Mother Teresa’s order did things which nobody had done before. They took the poor and dying people from the streets and gave them a clean place to die. I hated the way she controlled her nuns (for example, she read their letters and they were only allowed to send one or two letters home a year) but I knew she was the only person who helped the poor and dying.

There are many, many criticisms of Mother Teresa and her canonisation on September 4. I’ve been a critic too, but I was shocked by some of the terrible criticisms made by western readers. In Kolkata it was the opposite. It was almost like a carnival. People were really happy about their ‘mother’ becoming a saint in Rome. People could watch the ceremony live from big screens in the streets of Kolkata. The critics didn’t understand. I hated Mother Teresa’s self-importance, I wasn’t happy about people, especially Mother Teresa, becoming saints, but the work done by the Missionaries of Charity to help those very poor people in Kolkata at that time, was good.

A friend of mine said: ‘Mari and I lived in the same place, went to the same college, studied the same subjects and worried about Mother Teresa in the same way. I was studying photography, so I took many photos of Mother Teresa for my studies and I completely understand everything Mari said about her self-importance. This was because she wanted power. For example, I refused to play the keyboard for one of her services and I was very angry when she phoned me and said: ‘You cannot refuse to play the organ for my sisters!’

But years later, in 1997, I took some children to the Nirmal Hriday orphanage in Kolkata. I could not believe there were so many volunteers, who were only interested in helping others. I was so shocked and so sad when they asked me to carry 2 dead bodies.
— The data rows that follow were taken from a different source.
Simulation summary

With hybrid DFT (HSE06), we obtain for PbGa2O5 (C2/c) a magnetic moment per atom of 0.00 μ_B/atom.
Calculations on Cs2AgAl3Te6 (C2/c) with DFT (r2SCAN) yield a magnetic moment per atom of 0.00 μ_B/atom.
Calculations on hexagonal Pt5Ba (P6/mmm) with DFT (r2SCAN) yield an E_form of -0.57 eV atom⁻¹.
Calculations on orthorhombic Sc2YP2S (Immm) with DFT (r2SCAN) yield a lowest principal value of ρ_e-ph at 300 K from the r2SCAN functional of 14.17 μΩ·cm, a ratio of the largest to the smallest principal resistivity calculated with r2SCAN of 1.12, a ρ_ph(77 K) from Ziman's formula with r2SCAN of 1.38 μΩ·cm, a temperature coefficient of the phonon-limited resistivity at 300 K in r2SCAN of 0.399 % per K, a τ_Drude (300 K, r2SCAN) of 17.4 fs and a r2SCAN plasma frequency of 4.32 eV.
With r2SCAN+U, we obtain for tetragonal CrGaTeO6 (P42nm) (temperature: 300) a four-phonon scattering fraction for heat-carrying modes at 300 K from the Boltzmann transport equation with r2SCAN+U of 3.0 %, a Λ_50 (r2SCAN+U phonon BTE, 300 K) of 104.3 nm and a relative increase in r²SCAN+U κ_ph at T = 300 K with isotope scattering switched off of 2.6 %.
With r2SCAN+rVV10, we obtain for monoclinic Ga2InN3 (Cc) a volume of 12.6 Å³/atom.
Calculations on hexagonal Al3Au2Pr (P6/mmm) with DFT (r2SCAN) yield a lowest principal value of ρ_e-ph at 300 K from the r2SCAN functional of 13.50 μΩ·cm, a ratio of the largest to the smallest principal resistivity calculated with r2SCAN of 1.10, a ρ_ph(77 K) from Ziman's formula with r2SCAN of 2.66 μΩ·cm, a temperature coefficient of the phonon-limited resistivity at 300 K in r2SCAN of 0.357 % per K, an electron momentum relaxation time at 300 K (Drude model) of 11.6 fs and a r2SCAN plasma frequency of 5.42 eV.
With G0W0 from r2SCAN, we obtain for hexagonal ScYH (P63/mmc) (start: r²SCAN) a G0W0 electron lifetime at 2 eV of 2.7 fs, a λ_IMFP of electrons at an energy of 2 eV (G0W0) of 0.5 nm, a quasihole lifetime at 2 eV from one-shot GW of 1.4 fs, a hole IMFP at 2 eV (G0W0) of 0.5 nm and a λ_IMFP of electrons at an energy of 5 eV (G0W0) of 0.3 nm.
With DFT (r2SCAN), we obtain for cubic perovskite strontium molybdate(IV) a bulk elastic modulus of 191 GPa.
Calculations on orthorhombic CdAgCsTe2 (Pnma) (temperature: 300) with HSE06+D3 yield a largest eigenvalue of the κ_l tensor at 300 K (HSE06 + BTE) of 0.66 W/m·K, a mean lattice contribution to the thermal conductivity at 300 K with all elements monoisotopic (Boltzmann equation, HSE06) of 0.61 W/m·K, a 4ph share of the total scattering rate of heat-carrying phonons at 300 K (HSE06 phonon BTE) of 15.4 %, a thermal-conductivity-weighted median phonon mean free path at 300 K from HSE06 BTE calculations of 14.8 nm, a lattice contribution to the a-axis thermal conductivity at 300 K (HSE06 + BTE) of 0.51 W/m·K and a κ_L along b at 300 K (BTE, HSE06) of 0.66 W/m·K.
Calculations on orthorhombic Pd3Cu2O8 (Cmmm) with r2SCAN+U yield a volume of 10.9 Å³/atom.
With DFT (r2SCAN), we obtain for AcCd2Ga2 (I4/mmm) an E_form of -0.51 eV atom⁻¹.
With DFT (r2SCAN), we obtain for W4GeSi7 (P4mm) a mass density of 10.21 g/cc, an energy above the lowest-energy combination of other phases of 29 meV per atom, an atomization energy per atom of 5.95 eV atom⁻¹ and an electronic density of states at the Fermi level N(E_F) of 0.06 per eV per atom.
Calculations on delta-gallium(III) oxide with DFT (r2SCAN) yield a mass density of 6.26 g/cc, an energy above the lowest-energy combination of other phases of 34 meV per atom and an atomization energy per atom of 4.89 eV atom⁻¹. Measurements on Ga2O3 (C2/m) find a cohesive energy of 4.94 eV per atom (heats of formation). Measurements on Ga2O3 (α (corundum type), R-3c) find a density of 6.4762 g/cm³ (297 K, X-ray density).
Calculations on hexagonal Al12Ta5Ti3Hf8 (P6mm) with DFT (r2SCAN) yield a mass density of 9.42 g/cc.
With DFT (r2SCAN), we obtain for triclinic BaSi7P10 (P1) a magnetic moment per atom of 0.00 μ_B/atom.
With r2SCANh, we obtain for AgCuHgZnBr6 (C2) a magnetic moment per atom of 0.00 μ_B/atom.
With DFT (r2SCAN), we obtain for InGaN2 (Pna21) a bulk elastic modulus of 166 GPa.
Calculations on β-silicon nitride (P63/m) (temperature: 300) with hybrid DFT (HSE06) yield a c-axis lattice thermal conductivity at 300 K from the Boltzmann transport equation with HSE06 of 317.00 W/m·K. In experiments on it, the thermal conductivity is 180 W/(m K) (β, single crystal, along c, single grain within a sintered ceramic, thermoreflectance microscopy).
With Boltzmann equation in r2SCAN+U, we obtain for monoclinic PtFeKO4 (P21/m) (temperature: 300) (remark: without scattering by spins) an orientation-averaged phonon thermal conductivity at T = 300 K from r²SCAN+U Boltzmann transport calculations of 8.54 W/m·K, a lattice thermal conductivity along the least conductive direction at 300 K (r2SCAN+U) of 2.69 W/m·K and a lattice thermal conductivity anisotropy κ_max/κ_min at 300 K (r2SCAN+U) of 5.5.
Calculations on Bi3IrO7 (Cmcm) with r2SCAN, for the best-conducting or the mean polarisation (remark: above a zero of ε1 at 1.24 eV that is too damped to count) yield a lowest plasmon energy for the electric field along the most conductive direction or averaged over directions of 9.91 eV.
With r2SCAN+rVV10, we obtain for tetragonal Zn2GeSe4 (I-42m) a calculated E_g (direct) of 1.99 eV.
With r2SCAN+rVV10, we obtain for a (100)-oriented monoclinic La4GeI5 surface (C2/m) an electron work function of 3.00 eV.
With DFT (r2SCAN), we obtain for monoclinic Ir2BaSi2 (P21/c) a magnetic moment per atom of 0.00 μ_B/atom.
Calculations on tetragonal Tc4VSi3 (I4/mcm) with DFT (r2SCAN) yield an E_form of -0.51 eV atom⁻¹.
With r2SCANh, we obtain for tetragonal CsLuO4 (I41/a) a calculated E_g of 4.73 eV.
With DFT (r2SCAN), we obtain for hexagonal ordered Hf0.5Zr0.5N (P63/mmc) a mass density of 10.41 g/cc, an energy above the lowest-energy combination of other phases of -34 meV per atom, an atomization energy per atom of 7.40 eV atom⁻¹ and an electronic density of states at the Fermi level N(E_F) of 0.06 per eV per atom.
Calculations on zinc-blende GaAs (F-43m) with an optimally tuned hybrid (PBE-based) yield a SR exact-exchange weight from optimal tuning of 25.3 % and a Wannier function spread (tuning orbital) of 3.67 Å².
Calculations on AgCuVO4 (Pnma) with r2SCAN+U yield a magnetic moment per atom of 0.00 μ_B/atom.
Calculations on GaN (gallium(III) nitride) with r2SCAN with independent particles and HSE06's gap yield a V-number of 22.2, a variation of the optical absorption onset with polarisation of 0.02 eV, an ε_∞ (IPA) of 4.94, a maximum theoretical power conversion efficiency (PCE) of a solar absorber layer 500 nm thick of 2.6 % and an optical absorption coefficient α at 589 nm of 0.00 per μm. As measured, it has an electronic permittivity of 5.4 (wurtzite).
Calculations on LaAsO4 (I41/amd) (temperature: 300) with DFT (r2SCAN) yield a lattice contribution to the c-axis thermal conductivity at 300 K from Boltzmann transport theory at the r2SCAN level of 11.74 W/m·K.
Calculations on monoclinic Al3Ca2C4 (C2/m) with DFT (r2SCAN) yield a modulus of rigidity (G) of 88 GPa and an E of 209 GPa.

One of them was a one month old baby.

Today, now that she is a saint, I do not want to tell everyone that I knew her and that I have photos of us together, but I accept that her love gave her the power to make people help her in her work with the poor’.

Some people were much too critical and too rude about her. I didn’t like Mother Teresa personally, but I must also accept that I could not do the sort of work Mother Teresa and her sisters did, for example, looking after people with terrible leprosy. And so I cannot criticise her, because she has done so much good work for poor people.

I’ve heard that, after the criticism, they got cleaner, better care facilities. I hope this is true.